In the business world, there are many who claim we can predict the future. There are those who propose that the best way to predict the future is to understand the past. Others suggest that it is futile to examine the past to predict the future. They say we must study the present and project the current situation into tomorrow.
There is another group that thinks little of the future. This is the Albert Einstein School. Pay no attention to the future and it will come soon enough.
I line up between the first two schools. There is value in understanding the past, but I also believe
in evaluating present trends to predict future results.
A few good guesses
I've been out on the limb before. In 1989, four years before we wrote Up Against the Wal-Marts, I predicted that Wal-Mart would become the largest retailer in the United States.

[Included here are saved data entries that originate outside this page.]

Computed values

Formula; Symmetry; System; Theory; Remark; Result; experiment
SrSc₃Te₆(131) surface; C2/m; -; PBEsol; -; WF 5.24 eV; -
MnPdTe; Pnma; -; r2SCAN; -; K0 76 GPa; -
Li₃MgHf₈Zr₄N₁₆; Fmm2; -; r2SCAN; -; "transparency bandwidth above the lowest plasmon energy 0.86 eV; width of the energy window where the principal components of Re ε differ in sign 0.39 eV; CIE 1976 a,b chroma 25; perceptual lightness L* 48; a* (+ red, − green) 25; CIELAB b* -2"; -
CsPrMgCd₂S₅; P3m1; -; r2SCAN; -; "volumetric mass density 4.15 g/cm^3; ΔE vs. competing phases 39 meV atom⁻¹"; -
IrV₂O₆; P2₁/c; -; r2SCAN; -; "volumetric mass density 7.12 g/cm^3; ΔE vs. competing phases 19 meV atom⁻¹; cohesion energy 5.79 eV per atom; total DOS at the Fermi energy 0.05 per eV per atom"; -
ZnAlSbTe; R3m; -; r2SCAN's bands fitted to HSE06's (with spin-orbit coupling); -; HSE06+SOC band gap of the bands used 1.81 eV; -
NaCuO; I4/mmm; temperature: 300, mass of: Na, mass: 39.1; Boltzmann equation in r2SCAN+U, with Na's mass set to 39.1; -; "κC/(κP + κC) at T = 300 K (phonon BTE, r2SCAN+U, mass substitution on one element) 5.00 %; 4ph share of the total scattering rate of heat-carrying phonons at 300 K (r2SCAN+U phonon BTE, mass substitution on one element) 10.0 %; κ-weighted median phonon MFP at 300 K with mass substitution on one element (Boltzmann transport, r2SCAN with Hubbard U) 20.7 nm; lattice thermal conductivity along the a axis at 300 K from the Boltzmann transport equation using r²SCAN+U, with the mass of one element altered 4.67 W/(m·K); r2SCAN+U phonon thermal conductivity in the b direction at 300 K from the Boltzmann transport equation with one element's atomic mass changed 4.67 W/(m·K); lattice thermal conductivity along the c axis at 300 K (BTE, r2SCAN+U, one element's mass altered) 4.27 W/(m·K)"; -
LiNiGaAl; F-43m; -; r2SCAN; -; K0 113 GPa; -
AuHgCd₂; I4/mmm; -; G0W0@r2SCAN; -; "G0W0 quasiparticle lifetime of electrons 2 eV above the Fermi level 16.7 fs; G0W0 electron inelastic mean free path at 2 eV 22.9 nm; G0W0 electron inelastic mean free path at 5 eV 5.0 nm; hot-hole lifetime at 2 eV (G0W0) 10.9 fs; inelastic scattering length of holes at 2 eV in the G0W0 approximation 14.1 nm"; -
V3ON; R-3; (11-23) surface; r2SCAN; -; γ_surf 1.64 J m⁻²; -
pyrite-type MgTe₂(302) surface; -; -; r2SCAN; -; γ_surf 0.42 J m⁻²; -
Mg₄B₆O₁₃; I-43m; -; r2SCAN, Reuss's bound at 300 K; -; Reuss bulk modulus KR at 300 K (r2SCAN) 176.2 GPa; -
GaSn₂VO₆; R3; -; r2SCAN; -; "shear elastic modulus 61 GPa; E 161 GPa"; -
Pt₅Al₂O₄; R-3m; -; r2SCAN; -; formation energy per atom -1.56 eV per atom; -
Cs₄Pr₂Se₃S₄; P2; -; r2SCAN; 4f moments left out; net magnetization 0.00 μB per atom; -
LiCu₂Sn; Pmmn; -; r2SCAN; -; "volumetric mass density 7.23 g/cm^3; ΔE vs. competing phases 54 meV atom⁻¹; cohesion energy 3.30 eV per atom; total DOS at the Fermi energy 0.26 per eV per atom"; -
TaNbN₂; P-6m2; -; r2SCAN; -; "transport spin polarization (negative if minority spins dominate) 0.00 %; min. plasma freq. over all directions 0.89 eV; maximum plasma frequency over all directions 1.18 eV; resistivity–MFP product 170.7 10⁻¹⁶ Ω m²; ρ0λ along the optimal transport axis 146.4 10⁻¹⁶ Ω m²; worst-axis ρλ product 255.5 10⁻¹⁶ Ω m²"; -
Be₂(BO₃)(OH)·H₂O; P1; -; r2SCAN; -; formation energy per atom -2.13 eV per atom; -
BiTaNb₂S₆; P6₃22; temperature: 300, mass of: Nb, mass: 180.9; Boltzmann equation in r2SCAN, with Nb's mass set to 180.9; -; "coherence fraction κC/(κP + κC) at 300 K from r2SCAN BTE calculations with one element's mass modified 2.01 %; four-phonon contribution to the total scattering rate of heat-carrying phonons at 300 K with one element's mass modified (BTE, r2SCAN) 6.2 %; phonon MFP at 50% κL accumulation at 300 K from the r2SCAN BTE with the atomic mass of one element modified 58.1 nm; κL along a at 300 K (BTE, r2SCAN, one element's mass modified) 9.90 W/(m·K); r2SCAN lattice thermal conductivity κ_lat in the b direction at 300 K from the Boltzmann transport equation with one element's mass altered 9.90 W/(m·K); lattice thermal conductivity along the c axis at 300 K (BTE, r2SCAN, one element's mass modified) 2.90 W/(m·K)"; -
CaGe₃Se₄; R3m; -; B3LYP, of the electrons alone, at long wavelengths; -; "Δn 0.313; refraction index 3.241"; -
ScAsSe₂S; P2₁/m; -; HSE06; -; calculated minimum direct energy gap 1.71 eV; -
CF4; I-43m; -; rev-vdW-DF2; -; mean atomic volume 14.9 A^3/atom; CF4 (C2/c): volume 13.28 Å³/atom (diffraction)
Sn2TeSe; Pmc21; temperature: 600, bands: hse06, carriers: electrons, doping: 19; strained cells' levels (r2SCAN, without spin-orbit coupling); -; conduction-band deformation potential 4.1 eV; -
YCu₄Zn; P-6m2; -; r2SCAN; -; calculated band-gap energy 0.00 eV; -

At the time, Wal-Mart was only 60 percent of the size of the largest retailer, Sears, Roebuck and Co.
In 1992, I predicted that Best Buy Co., the electronics, appliance and computer store chain would overtake the industry leader (Circuit City) within five years. It happened in four. When I made that prediction, Best Buy was one-third as large as Circuit City.
In 1993, when Wal-Mart's sales were in the mid $50 billion range, I predicted the company would hit the $100 billion mark by the year 2000. Fiscal year 1997 brought more than $104 billion and sales jumped 12 percent to nearly $118 billion in 1998.
In 1994, I predicted that Home Depot, the Atlanta-based home-improvement chain, would be the first U.S. retailer to reach $20 billion in sales within 20 years of opening its first store. In early 1998 (its 20th year) Home Depot's sales reached $24 billion.
A few good misses
I've missed a few along the way as well. In 1993, I predicted the continuing decline and possible demise of Sears, Roebuck and Co. The chain was struggling, closing stores and cutting jobs. It was a good bet. However, new leadership turned the company around by focusing on customer needs, smaller neighborhood stores, and upgraded image and improved training and service. Sears is recovering nicely.
Then in 1995, I predicted a merger between Kmart and Target (the Dayton Hudson Co.). Kmart was struggling, but had some great locations. Target had a better retail concept and image it seemed a natural union. It hasn't happened.
A shot in the dark
I'm going to take my trusty saw and go out on the limb again. First, with Wal-Mart: I predict that Wal-Mart will become the sales leader among American companies by the year 2005. (As I write this it's in fourth place, $60 billion behind the current leader General Motors Corp.)
Second, I predict that one of these stores - Wards or Kmart - will be merged or gone by the end of the year 2000. Watch for it.
Third, I predict that some of the big-box merchants will take in some strange bedfellows in order to fuel double-digit growth in the next five years.
Hypermarts selling cars? A retailer buying a high-tech manufacturer?
A big box merging with an energy company? The next five years will be fun!